Work to be completed —
Use the text about the Christmas bells song and its story to answer these questions.
1. According to the lyrics, what had rolled along the unbroken song?
2. On what occasion and in what year did Longfellow write the poem?
3. Who turned the poem into a song, and in what year?

[[ Document segment open ]]

Here are the lyrics:
I heard the bells on Christmas Day
Their old, familiar carols play,
and wild and sweet
The words repeat
Of peace on earth, goodwill to men!
And thought how, as the day had come,
The belfries of all Christendom
Had rolled along
The unbroken song
Of peace on earth, goodwill to men!
And in despair I bowed my head;
“There is no peace on earth,” I said;
“For hate is strong,
And mocks the song
Of peace on earth, goodwill to men!”
Then pealed the bells more loud and deep:
“God is not dead, nor doth He sleep;
The Wrong shall fail,
The Right prevail,
With peace on earth, goodwill to men.”

THE SONG’S STORY

Henry Wadsworth Longfellow—one of American history’s most respected poets—wrote this poem about the Civil War. His wife of 18 years died 1861. His son joined the Union army without his father’s blessing and was severely wounded. After the difficulties of the previous few years, Longfellow wrote the poem on Christmas of 1863. The poem was then turned into a song in 1872 by John Baptiste Calkin, who took out some of the more specific stanzas having to do with the war, such as:
Then from each black, accursed mouth
The cannon thundered in the South,
And with the sound
The carols drowned
Of peace on earth, goodwill to men!

[[ Document segment closed ]]
[[ Information shown open ]]

[1.246, 2.262, -17.752], [2.189, 3.564, -15.677], [6.348, 1.159, -15.638], [3.643, 1.288, -15.514], [0.399, 0.844, -15.576], [3.286, 6.076, -15.634], [-0.736, 3.371, -15.633], [0.552, 5.765, -15.548], [5.6, 4.701, -15.245], [-1.937, 6.72, -14.649], [4.124, 2.161, -12.97], [-0.142, 2.772, -13.006], [2.483, 6.251, -12.973], [-2.13, 6.296, -12.235], [6.197, 3.613, -12.063], [2.175, 3.749, -12.031], [0.007, 0.307, -11.948], [0.323, 7.368, -11.835], [2.166, 3.759, -9.346], [6.452, 3.746, -9.349], [0.01, 0.077, -9.274], [0.07, 7.491, -9.2], [2.256, 6.245, -8.407], [4.318, 2.498, -8.415], [-2.182, 6.262, -8.458], [-0.044, 2.583, -8.418], [2.173, 6.273, -5.757], [4.346, 2.509, -5.757], [-2.173, 6.273, -5.757], [0.0, 2.509, -5.757], [0.0, 0.0, -4.877], [6.519, 3.764, -4.877], [0.0, 7.528, -4.877], [2.173, 3.764, -4.877], [0.0, 0.0, -2.212], [6.519, 3.764, -2.212], [0.0, 7.528, -2.212], [2.173, 3.764, -2.212], [2.173, 6.273, -1.332], [4.346, 2.509, -1.332], [-2.173, 6.273, -1.332], [0.0, 2.509, -1.332], [2.173, 6.273, 1.332], [4.346, 2.509, 1.332], [-2.173, 6.273, 1.332], [0.0, 2.509, 1.332], [0.0, 0.0, 2.212], [6.519, 3.764, 2.212], [0.0, 7.528, 2.212], [2.173, 3.764, 2.212], [0.0, 0.0, 4.877], [6.519, 3.764, 4.877], [0.0, 7.528, 4.877], [2.173, 3.764, 4.877], [2.173, 6.273, 5.757], [4.346, 2.509, 5.757], [-2.173, 6.273, 5.757], [0.0, 2.509, 5.757], [2.078, 6.214, 8.406], [4.231, 2.586, 8.407], [-2.118, 6.307, 8.419], [0.042, 2.42, 8.461], [6.52, 3.731, 8.755], [4.268, 7.385, 9.234], [4.388, 0.103, 9.327], [2.075, 3.789, 9.613], [4.604, 6.953, 11.823], [4.556, 0.404, 11.937], [2.495, 4.01, 12.149], [6.289, 4.209, 13.009], [1.897, 1.746, 13.268], [-1.692, 6.711, 13.29], [4.398, 2.498, 13.551], [4.025, 5.47, 13.66], [1.029, 5.45, 13.64], [-0.272, 2.989, 13.74], [6.991, 0.672, 13.696], [-2.208, 4.086, 15.711], [-3.519, 6.636, 15.657], [2.176, 1.573, 15.782], [-0.856, 6.568, 15.704], [3.544, 3.982, 15.655], [2.248, 6.527, 15.752], [5.155, 1.547, 15.739], [0.737, 4.098, 15.8], [-0.689, 1.628, 15.864], [3.667, 6.557, 17.933], [-0.752, 4.105, 17.944], [3.66, 1.558, 17.943], [6.517, 1.561, 17.992], [-2.18, 6.578, 18.005], [2.184, 4.06, 17.972], [5.029, 4.051, 17.885], [0.769, 1.538, 17.995], [0.734, 6.579, 17.912], [-1.436, 2.82, 20.144], [2.912, 0.293, 20.156], [2.902, 5.329, 20.153], [0.018, 0.282, 20.143], [0.003, 5.334, 20.133], [4.37, 2.813, 20.135], [-2.893, 5.295, 20.144], [1.458, 2.846, 20.162], [5.822, 0.293, 20.16], [1.454, 0.294, 22.337], [1.452, 5.339, 22.334], [5.818, 2.81, 22.341], [0.001, 2.802, 22.342], [4.364, 0.297, 22.362], [4.368, 5.324, 22.354], [-1.448, 5.322, 22.339], [2.92, 2.799, 22.324], [7.257, 0.321, 22.351], [0.734, 4.032, 24.507], [5.085, 1.564, 24.529], [-3.634, 6.577, 24.592], [2.188, 1.56, 24.484], [2.197, 6.586, 24.512], [-2.191, 4.071, 24.514], [-0.723, 6.58, 24.543], [3.609, 4.09, 24.509], [-0.676, 1.56, 24.595]]}}], "notes_on_the_results": {"notes": ["in cells 1 and 2 the two interfaces together are rich in the semiconductor's anions, as the search could choose among a face's endings and add atoms; a real contact with fewer to draw on could have another barrier", "at electron barriers under 0.16 eV the Fermi level is inside r²SCAN's own conduction band, whose electrons may hold the barrier up", "the search could add or remove atoms at the chemical potentials given, as if from a reservoir, and the interface energy includes what that gained; had the two crystals been their only source, with pure elements left over, the same cells would give 1.35 J/m², or less if those elements reacted in turn", "the calculated gap is 0.2 to 0.4 eV narrower than the measured one"]}, "run_times": ["structure search with the learned potential PET-MAD, 2 runs (121 to 130 atoms): 696 to 823 s each on 16 vCPUs (AMD EPYC).", "r²SCAN relaxation in our DFT code, 2 runs (121 to 130 atoms): 199 to 323 s each on 16 vCPUs (AMD EPYC, Intel Xeon).", "r²SCAN single point in our DFT code (121 atoms): 1,697 s on 16 vCPUs (Intel Xeon).", "r²SCAN single point in our DFT code (130 atoms): 231 s on 60 vCPUs (Intel Xeon)."]}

[[ Information shown closed ]]

Exercise output —
1. The belfries of all Christendom.
2. On Christmas of 1863.
3. John Baptiste Calkin, in 1872.